We use technical analysis to delve further in the outlook.

Gold was struggling to break through the price region of $2,050-2,100 since August 2020. But in March this year, it surpassed this barrier and saw a sharp rally to the current level of $2,747.7.

The chart shows the potential for gold to hit $3,200 over the next two-three years. Nevertheless, the price band between $2,920 and $2,950 is a potential resistance. So, going ahead, the yellow metal will rally to this resistance band, see a corrective decline and then resume the upswing to touch $3,200. The corrective decline is likely to drag the price to $2,500.

MCX gold futures: The continuous contract breached the key resistance at ₹55,000 in March this year, which led to a considerable rally. Currently trading at ₹78,532, the contract is likely to see the prevailing uptrend extend towards ₹84,500-85,000 price region.

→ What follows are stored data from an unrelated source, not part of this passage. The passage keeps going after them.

Relaxed structures from a DFT study of Zn on Ga's site at the As core of the 30° Shockley partial in GaAs (F-43m)

They can include metastable forms and reference structures, such as a clean host or a free molecule. Learned potentials proposed many of the starting structures, and made any amorphous part.

The defect in the dipole's cell (As288Ga287Zn, charge +1), relaxed in r2SCAN:
576
Lattice="21.4436 -19.6645 0.9696 20.3312 19.6645 -0.8532 0 0 16.0337" pbc="T T T"
As 12.492 9.407 -0.365
Ga 28.723 10.227 -0.286
As 17.186 6.126 -0.191
As 24.148 6.122 -0.155
Ga 19.505 6.935 -0.157
Ga 26.455 6.937 -0.206
As 19.483 9.392 -0.17
As 26.425 9.389 -0.212
Ga 14.824 10.212 -0.239
Ga 21.799 10.204 -0.164
As 14.854 12.676 -0.21
Ga 24.112 13.477 -0.154
Ga 24.214 3.669 -0.099
As 21.802 12.661 -0.128
Ga 17.183 13.486 -0.139
As 24.136 15.932 -0.076
Ga 22.022 0.397 0.044
As 17.252 15.945 -0.049
Ga 19.582 16.778 -0.025
As 12.942 -0.469 0.116
Ga 15.176 0.388 0.061
Ga 26.863 -2.859 0.238
Ga 12.996 -2.895 0.303
As 31.643 -3.586 0.395
Ga 10.73 -6.291 0.474
Ga 31.624 -6.07 0.494
As 10.762 -3.888 0.48
As 8.392 -7.005 0.596
Ga 6.101 -2.898 0.719
Ga 33.997 -2.811 0.858
As 6.126 -0.428 0.873
Ga 3.897 0.445 0.975
As 41.225 -0.422 1.101
Ga 38.936 0.412 1.165
As 4.22 2.887 1.204
As 34.164 -0.369 1.288
Ga 6.589 3.684 1.259
As 6.639 6.144 1.369
Ga 34.49 3.748 1.507
As 34.529 6.19 1.542
Ga 8.985 6.931 1.551
Ga 11.327 10.252 1.613
As 11.419 2.795 1.661
As 32.192 2.992 1.679
As 13.682 6.124 1.712
Ga 29.909 6.997 1.675
As 29.891 9.435 1.695
As 9.574 -0.625 1.778
Ga 13.73 3.661 1.78
As 27.621 6.134 1.79
Ga 16.007 6.938 1.797
Ga 22.986 6.934 1.849
As 15.996 9.399 1.778
As 22.957 9.389 1.837
Ga 18.319 10.209 1.831
Ga 25.268 10.201 1.801
As 25.261 12.653 1.832
As 18.424 2.854 1.902
As 25.381 2.855 1.909
Ga 20.735 3.667 1.916
Ga 27.68 3.678 1.851
As 20.674 6.122 1.856
As 18.337 12.669 1.868
Ga 20.656 13.486 1.886
As 23.219 -0.42 2.047
As 30.045 -0.41 1.954
Ga 25.52 0.402 2.009
As 20.709 15.944 1.974
Ga 23.025 16.775 1.954
As 16.28 -0.417 2.112
Ga 11.776 0.375 2.055
Ga 18.572 0.403 2.07
As 18.731 -16.788 2.211
Ga 21.044 -15.956 2.174
As 21.045 -3.684 2.19
Ga 16.407 -2.869 2.221
Ga 23.357 -2.872 2.192
As 21.111 -13.501 2.255
Ga 16.501 -12.668 2.315
Ga 23.433 -12.684 2.262
As 16.506 -10.219 2.339
As 23.454 -10.226 2.292
Ga 18.815 -9.405 2.294
Ga 25.78 -9.415 2.333
As 18.792 -6.952 2.276
As 25.771 -6.957 2.307
Ga 21.105 -6.138 2.259
As 14.12 -3.715 2.313
As 28.054 -3.679 2.284
Ga 30.374 -2.823 2.322
Ga 14.16 -6.161 2.359
Ga 28.096 -6.136 2.378
Ga 9.559 -3.007 2.412
Ga 32.17 0.652 2.384
As 30.449 -10.256 2.482
Ga 11.877 -9.438 2.47
As 11.862 -6.998 2.498
As 32.792 -6.934 2.533
Ga 7.234 -6.2 2.614
As 7.25 -3.758 2.67
Ga 35.132 -6.152 2.752
As 35.19 -3.692 2.843
Ga 7.496 0.407 2.753
Ga 37.544 -2.891 2.932
As 2.826 -0.424 2.982
Ga 0.546 0.422 3.042
As 37.79 -0.436 3.151
Ga 35.505 0.366 3.256
As 7.794 2.825 3.257
As 35.618 2.855 3.465
Ga 10.175 3.578 3.59
As 10.162 6.068 3.587
Ga 33.381 6.99 3.566
As 12.492 9.403 3.644
Ga 31.086 3.846 3.693
As 31.052 6.26 3.683
Ga 12.489 6.925 3.691
Ga 28.737 10.226 3.72
As 14.919 2.849 3.834
As 28.842 2.86 3.843
As 17.183 6.122 3.819
Ga 26.463 6.948 3.799
As 19.485 9.393 3.837
As 26.431 9.399 3.795
Ga 14.822 10.216 3.77
Ga 21.802 10.208 3.845
As 14.844 12.682 3.801
As 21.914 2.853 3.93
Ga 17.243 3.664 3.888
Ga 24.217 3.67 3.908
As 24.156 6.125 3.851
Ga 19.503 6.935 3.852
As 21.814 12.668 3.879
Ga 17.174 13.486 3.874
Ga 24.129 13.487 3.853
As 24.182 15.948 3.928
Ga 22.062 0.401 4.042
Ga 28.915 0.379 3.979
As 17.233 15.945 3.972
Ga 19.56 16.774 3.989
As 19.77 -0.418 4.063
As 26.629 -0.422 4.056
Ga 15.052 0.402 4.083
As 22.184 -16.781 4.175
Ga 17.578 -15.963 4.23
Ga 24.516 -15.951 4.182
As 17.581 -3.692 4.219
As 24.533 -3.691 4.22
Ga 19.882 -2.871 4.187
As 12.728 -0.439 4.193
As 17.643 -13.505 4.304
As 24.587 -13.496 4.271
Ga 19.954 -12.683 4.266
Ga 26.922 -12.685 4.331
As 19.97 -10.226 4.296
Ga 22.287 -9.411 4.292
As 15.332 -6.969 4.346
As 22.27 -6.955 4.273
Ga 17.635 -6.143 4.283
Ga 24.591 -6.146 4.296
Ga 12.943 -2.885 4.3
Ga 26.851 -2.867 4.254
As 13.052 -10.24 4.443
As 26.953 -10.223 4.352
Ga 15.353 -9.415 4.357
As 29.299 -6.932 4.408
As 31.66 -3.584 4.399
Ga 29.288 -9.407 4.459
Ga 10.674 -6.139 4.491
Ga 31.63 -6.068 4.499
As 10.638 -3.664 4.505
As 8.385 -6.992 4.604
Ga 6.173 -2.901 4.72
As 6.412 -0.437 4.823
Ga 34.038 -2.848 4.853
Ga 4.092 0.418 4.942
Ga 32.253 0.648 4.868
As 41.151 -0.424 5.134
Ga 38.864 0.416 5.21
As 4.251 2.875 5.202
As 34.379 -0.434 5.284
Ga 6.604 3.676 5.258
As 6.649 6.139 5.365
Ga 34.51 3.753 5.486
As 32.228 2.973 5.643
As 34.537 6.192 5.551
Ga 8.991 6.926 5.553
Ga 11.327 10.253 5.621
As 11.382 2.784 5.705
As 13.673 6.11 5.727
Ga 29.904 7.006 5.713
As 29.891 9.442 5.716
Ga 13.72 3.643 5.807
Ga 27.671 3.683 5.83
As 27.617 6.139 5.799
Ga 16.002 6.931 5.807
As 15.994 9.393 5.784
As 22.958 9.388 5.845
Ga 18.319 10.205 5.838
Ga 25.267 10.198 5.811
As 25.257 12.648 5.846
As 30.242 -0.353 5.95
As 18.435 2.856 5.911
As 25.375 2.856 5.919
Ga 20.744 3.668 5.924
As 20.677 6.123 5.863
Ga 22.989 6.934 5.854
As 18.34 12.665 5.873
Ga 20.66 13.485 5.89
Ga 23.035 16.781 5.947
Ga 18.593 0.405 6.039
Ga 25.485 0.401 6.048
As 20.718 15.944 5.971
As 16.304 -0.422 6.056
As 23.196 -0.422 6.074
As 18.716 -16.786 6.225
Ga 21.033 -15.953 6.187
As 21.044 -3.687 6.206
Ga 16.412 -2.875 6.211
Ga 23.355 -2.874 6.205
As 21.105 -13.498 6.266
Ga 16.507 -12.668 6.323
Ga 23.427 -12.676 6.273
As 23.454 -10.219 6.3
Ga 18.817 -9.405 6.306
Ga 25.782 -9.407 6.344
As 18.793 -6.953 6.291
As 25.779 -6.947 6.315
Ga 14.165 -6.162 6.349
Ga 21.104 -6.141 6.272
As 14.121 -3.712 6.286
As 28.077 -3.658 6.289
Ga 30.402 -2.787 6.32
Ga 11.63 0.381 6.262
As 16.509 -10.22 6.354
Ga 11.879 -9.442 6.446
As 11.867 -7.003 6.441
Ga 28.107 -6.12 6.384
As 30.451 -10.26 6.487
As 32.789 -6.934 6.543
Ga 7.23 -6.21 6.633
Ga 9.528 -3.007 6.629
As 7.227 -3.771 6.716
Ga 35.127 -6.151 6.772
As 35.174 -3.69 6.879
As 2.873 -0.415 6.919
Ga 37.523 -2.88 6.953
Ga 0.584 0.423 6.996
Ga 7.355 0.435 6.951
As 37.705 -0.419 7.208
As 9.521 -0.614 7.256
Ga 35.408 0.442 7.344
As 7.762 2.855 7.287
As 35.6 2.9 7.486
Ga 10.158 3.598 7.634
As 10.154 6.081 7.6
Ga 33.373 6.996 7.573
Ga 31.087 3.729 7.679
As 31.071 6.181 7.682
Ga 12.486 6.93 7.704
As 12.492 9.406 7.651
Ga 28.724 10.227 7.731
As 14.944 2.85 7.846
As 28.815 2.884 7.842
As 17.191 6.131 7.828
Ga 26.456 6.938 7.811
As 19.485 9.395 7.847
As 26.426 9.39 7.805
Ga 14.825 10.212 7.778
As 14.854 12.676 7.807
Ga 29.001 0.439 7.915
As 21.911 2.852 7.943
Ga 17.255 3.677 7.895
Ga 24.216 3.67 7.918
As 24.149 6.123 7.862
Ga 19.509 6.939 7.86
Ga 21.801 10.207 7.853
As 21.805 12.664 7.889
Ga 17.184 13.486 7.878
Ga 24.116 13.479 7.863
As 24.14 15.935 7.94
As 26.701 -0.409 8.034
As 17.252 15.945 7.968
Ga 19.582 16.777 7.992
As 12.969 -0.456 8.146
As 19.728 -0.416 8.079
Ga 15.215 0.409 8.066
Ga 22.028 0.398 8.061
As 22.194 -16.781 8.173
Ga 17.578 -15.958 8.247
Ga 24.526 -15.954 8.181
As 17.564 -3.686 8.229
As 24.544 -3.683 8.227
Ga 19.868 -2.868 8.195
As 17.642 -13.501 8.317
As 24.591 -13.498 8.27
Ga 19.954 -12.681 8.279
Ga 26.928 -12.695 8.334
As 19.974 -10.225 8.306
Ga 22.291 -9.408 8.303
As 22.276 -6.953 8.282
Ga 17.623 -6.14 8.293
Ga 24.597 -6.14 8.304
Ga 12.993 -2.916 8.306
Ga 26.864 -2.858 8.255
As 26.954 -10.229 8.357
Ga 15.341 -9.412 8.364
As 15.316 -6.962 8.355
As 29.295 -6.934 8.416
As 31.642 -3.586 8.411
As 13.03 -10.219 8.453
Ga 29.287 -9.408 8.463
Ga 10.734 -6.299 8.492
Ga 31.623 -6.069 8.51
As 10.759 -3.891 8.501
As 8.394 -7.005 8.613
Ga 6.106 -2.896 8.738
Ga 33.996 -2.811 8.875
As 6.148 -0.423 8.884
Ga 3.91 0.445 8.988
As 41.225 -0.422 9.119
Ga 38.935 0.412 9.183
As 4.224 2.888 9.22
As 34.163 -0.369 9.305
Ga 6.592 3.686 9.288
As 6.64 6.146 9.385
Ga 34.49 3.748 9.525
As 34.529 6.19 9.56
Ga 8.985 6.937 9.568
Ga 11.328 10.254 9.63
As 11.423 2.803 9.699
As 32.192 2.992 9.696
As 13.685 6.128 9.733
Ga 29.909 6.999 9.692
As 29.892 9.437 9.713
As 9.597 -0.615 9.784
Ga 13.737 3.667 9.812
As 27.622 6.135 9.807
Ga 16.01 6.942 9.817
As 15.997 9.402 9.796
Ga 18.321 10.211 9.848
Ga 25.27 10.204 9.818
As 25.264 12.656 9.849
As 18.429 2.857 9.924
As 25.382 2.856 9.927
Ga 20.739 3.669 9.934
Ga 27.68 3.679 9.868
As 20.676 6.124 9.873
Ga 22.988 6.936 9.866
As 22.959 9.391 9.854
As 18.338 12.671 9.885
Ga 20.657 13.487 9.903
As 30.044 -0.41 9.972
Ga 25.52 0.402 10.027
As 20.711 15.945 9.99
Ga 23.028 16.776 9.971
As 16.284 -0.414 10.125
As 23.219 -0.419 10.065
Ga 11.797 0.385 10.101
Ga 18.576 0.405 10.081
As 18.731 -16.788 10.229
Ga 21.044 -15.956 10.191
As 21.045 -3.684 10.209
Ga 16.407 -2.867 10.232
Ga 23.358 -2.871 10.21
As 21.111 -13.501 10.273
Ga 16.501 -12.668 10.333
Ga 23.433 -12.683 10.28
As 23.454 -10.226 10.309
Ga 18.815 -9.404 10.312
As 18.793 -6.951 10.295
As 25.771 -6.956 10.324
Ga 21.105 -6.138 10.277
As 14.118 -3.708 10.325
As 28.053 -3.679 10.302
Ga 30.373 -2.823 10.338
As 16.506 -10.219 10.358
Ga 25.78 -9.415 10.351
Ga 14.16 -6.157 10.37
Ga 28.096 -6.136 10.395
Ga 9.565 -3 10.438
Ga 32.169 0.652 10.402
As 30.448 -10.251 10.494
Ga 11.877 -9.434 10.489
As 11.862 -6.992 10.52
As 32.793 -6.932 10.549
Ga 7.237 -6.196 10.633
As 7.256 -3.753 10.688
Ga 35.133 -6.152 10.769
Ga 7.509 0.421 10.772
As 35.19 -3.691 10.859
Ga 37.544 -2.891 10.948
As 2.835 -0.423 10.995
Ga 0.553 0.422 11.055
As 37.79 -0.436 11.168
Ga 35.505 0.366 11.272
As 7.81 2.836 11.276
As 35.618 2.856 11.482
Ga 10.196 3.602 11.644
As 10.16 6.086 11.596
Ga 33.381 6.992 11.583
Ga 31.086 3.847 11.71
As 31.052 6.261 11.7
Ga 12.489 6.933 11.711
As 12.493 9.41 11.66
Ga 28.738 10.231 11.737
As 17.184 6.125 11.837
Ga 26.463 6.95 11.816
As 26.432 9.402 11.812
Ga 14.823 10.22 11.787
As 14.845 12.685 11.818
As 14.918 2.85 11.859
As 21.914 2.854 11.949
As 28.842 2.86 11.861
Ga 17.237 3.666 11.907
Ga 24.217 3.67 11.925
As 24.157 6.126 11.868
Ga 19.504 6.936 11.87
As 19.486 9.395 11.854
Ga 21.803 10.209 11.862
As 21.816 12.669 11.896
Ga 17.176 13.488 11.891
Ga 24.13 13.489 11.87
As 24.184 15.949 11.944
Ga 28.915 0.379 11.997
As 17.234 15.947 11.988
Ga 19.562 16.775 12.006
As 19.763 -0.416 12.081
As 26.629 -0.422 12.074
Ga 15.033 0.394 12.089
Ga 22.057 0.401 12.059
As 22.186 -16.781 12.191
Ga 17.578 -15.962 12.247
Ga 24.518 -15.952 12.2
As 17.576 -3.687 12.237
As 24.533 -3.69 12.238
Ga 19.877 -2.869 12.203
As 12.729 -0.414 12.222
As 17.644 -13.504 12.322
As 24.589 -13.496 12.287
Ga 19.954 -12.682 12.284
As 19.97 -10.225 12.314
Ga 22.288 -9.41 12.309
As 22.27 -6.954 12.29
Ga 17.632 -6.139 12.299
Ga 24.591 -6.145 12.314
Ga 26.851 -2.867 12.271
Ga 12.945 -2.846 12.306
Ga 26.925 -12.686 12.351
As 26.954 -10.223 12.369
Ga 15.352 -9.409 12.373
As 15.329 -6.961 12.362
As 29.3 -6.931 12.424
As 31.66 -3.583 12.416
As 13.051 -10.238 12.46
Ga 29.288 -9.406 12.475
Ga 10.673 -6.116 12.511
Ga 31.63 -6.068 12.516
As 10.64 -3.64 12.536
As 8.387 -6.987 12.622
Ga 6.176 -2.898 12.74
As 6.421 -0.436 12.841
Ga 34.038 -2.847 12.869
Ga 32.253 0.648 12.885
Ga 4.101 0.418 12.957
As 41.154 -0.423 13.147
Ga 38.866 0.416 13.225
As 4.252 2.875 13.218
As 34.379 -0.434 13.301
Ga 6.607 3.669 13.279
As 6.652 6.135 13.382
Ga 34.511 3.753 13.503
As 34.538 6.193 13.568
Ga 8.993 6.931 13.57
Ga 11.327 10.255 13.638
As 11.367 2.766 13.697
As 32.229 2.974 13.66
As 13.675 6.115 13.742
Ga 29.904 7.007 13.73
As 29.89 9.444 13.732
Ga 13.674 3.644 13.814
Ga 27.671 3.684 13.847
As 27.617 6.14 13.815
Ga 16 6.934 13.824
As 15.995 9.397 13.801
Ga 25.266 10.197 13.828
As 18.429 2.855 13.928
As 25.375 2.855 13.936
Ga 20.739 3.667 13.941
As 20.676 6.122 13.88
Ga 22.988 6.933 13.871
As 22.956 9.387 13.862
Ga 18.319 10.207 13.855
As 25.255 12.647 13.863
As 18.341 12.667 13.889
Ga 20.66 13.486 13.907
As 30.242 -0.353 13.967
As 20.718 15.945 13.988
Ga 23.036 16.782 13.964
As 16.288 -0.417 14.076
As 23.192 -0.422 14.091
Ga 18.578 0.402 14.057
Ga 25.483 0.401 14.064
As 18.717 -16.786 14.241
Ga 21.034 -15.954 14.203
As 21.04 -3.685 14.223
Ga 16.4 -2.868 14.227
Ga 23.352 -2.874 14.222
As 21.106 -13.498 14.282
Ga 16.507 -12.665 14.339
Ga 23.428 -12.676 14.289
As 23.455 -10.219 14.317
Ga 18.816 -9.403 14.323
As 18.79 -6.95 14.308
As 25.779 -6.947 14.332
Ga 21.102 -6.139 14.289
As 14.109 -3.7 14.301
As 28.077 -3.659 14.306
Ga 30.403 -2.787 14.337
Zn 11.615 0.387 14.275
As 16.508 -10.216 14.37
Ga 25.783 -9.407 14.361
Ga 14.161 -6.148 14.365
Ga 28.108 -6.122 14.401
As 30.451 -10.256 14.504
Ga 11.877 -9.436 14.462
As 11.865 -6.996 14.457
As 32.789 -6.932 14.56
Ga 7.227 -6.208 14.65
As 7.227 -3.773 14.734
Ga 9.515 -2.962 14.667
Ga 35.128 -6.15 14.789
As 35.175 -3.689 14.895
As 2.874 -0.415 14.933
Ga 37.524 -2.879 14.97
Ga 0.586 0.422 15.011
Ga 7.363 0.407 14.986
As 37.707 -0.418 15.224
As 9.532 -0.586 15.298
As 7.758 2.841 15.304
Ga 35.409 0.442 15.36
As 35.6 2.901 15.502
Ga 10.159 3.599 15.607
As 10.15 6.084 15.618
Ga 33.373 6.997 15.589
Ga 31.088 3.729 15.696
As 31.071 6.181 15.698
Ga 12.482 6.93 15.715
As 14.926 2.838 15.849
Ga 29.001 0.439 15.931
As 28.815 2.884 15.858
Ga 17.235 3.669 15.907
As 21.909 2.851 15.959
As 19.721 -0.415 16.096
As 26.7 -0.41 16.05
As 22.194 -16.782 16.19
Ga 24.526 -15.955 16.196
As 17.558 -3.683 16.245
As 24.543 -3.683 16.243
Ga 19.863 -2.868 16.212
Ga 17.578 -15.957 16.263
As 17.642 -13.5 16.333
As 24.593 -13.499 16.287
Ga 19.954 -12.681 16.294
Ga 26.93 -12.696 16.349
As 19.974 -10.224 16.322
Ga 22.291 -9.408 16.319
As 22.276 -6.952 16.298
Ga 17.619 -6.137 16.31
Ga 24.597 -6.14 16.32
As 26.955 -10.23 16.374
Ga 15.34 -9.408 16.381
As 15.312 -6.957 16.37
As 29.296 -6.935 16.434
As 13.03 -10.219 16.467
Ga 29.287 -9.41 16.482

Post this, the price is likely to decline to ₹72,000. A drop below this level is less likely as the price band of ₹72,000-74,000 is a strong base. The bulls can capitalise on this support band and eventually lift the price to ₹90,000-92,000 in two-three years from now.

Where to invest?

Considering there is still steam left, what is the best avenue to invest in gold this festival season?

To begin with, investors have various vehicles to choose from. The most basic way is going physical in the form of bars and coins. This form has always contributed well to the overall demand. The WGC data show that the demand from bars and coins contributes to about 25 per cent of the total.

Another way of buying tangible gold is jewellery, the largest component of the overall gold consumption, contributing over 40 per cent of total demand. But when you buy gold in the form of jewellery or bars and coins, the major concern will be storage and safety. Alternatively, investors can opt for digital gold, gold futures, gold MFs (mutual funds), gold ETFs (Exchange Traded Funds) and SGBs (Sovereign Gold Bonds).

Futures are more of a hedging or a trading product as they have short maturity, and participants ought to roll over to new series every time the running contract expires. For digital gold, there is a regulatory vacuum.

That leaves us with financial assets tracking gold prices – SGBs, ETFs and MFs. SGBs are more popular among investors due to several reasons. First, it is issued by the RBI and backed by the government. Two, in addition to capital gains, investors are offered a biannual interest income. Three, SGBs are exempt from capital gains if you hold till maturity.

However, as it stands, there are no fresh SGB issues lined up unlike in the last few years, where a new tranche would come up for subscription during Diwali. The absence of fresh issues has led to older SGBs trading at a premium in the secondary market. This makes it a not-so-good choice for investors at this juncture, given the issues associated with liquidity and price discovery.

Gold MFs are basically fund of funds which invest in gold ETFs. This means, the costs will be comparatively higher for gold MFs vs. gold ETFs.

Considering the lower costs involved and that there are no new series of SGBs announced, gold ETFs seem to be the best bet for investors this year. Our recommendation would be Nippon India ETF Gold BeES and ICICI Pru Gold ETF. Both these funds have strong trading volumes of more than 10 lakh units daily, indicating low liquidity risk.

Although Nippon’s ETF has higher expense ratio at 0.79 per cent, it has the least tracking error of 0.15 per cent among the peers. Also, with an AUM (assets under management) of ₹13,725 crore by the end of September, it is the largest gold ETF. Gold ETF offered by ICICI Pru has a tracking error of 0.22 per cent and an expense ratio of 0.49 per cent. The AUM is ₹4,227 crore by the end of September.

Since ETFs are securities traded on the exchanges, the holding period is one year for long-term capital gains. From April 1, 2025, the short-term capital gain for gold ETFs will be taxed at your slab rate whereas long-term capital gains will be 12.5 per cent without indexation benefit. Until the end of FY25, gold ETFs will be taxed at the slab rate irrespective of the holding period.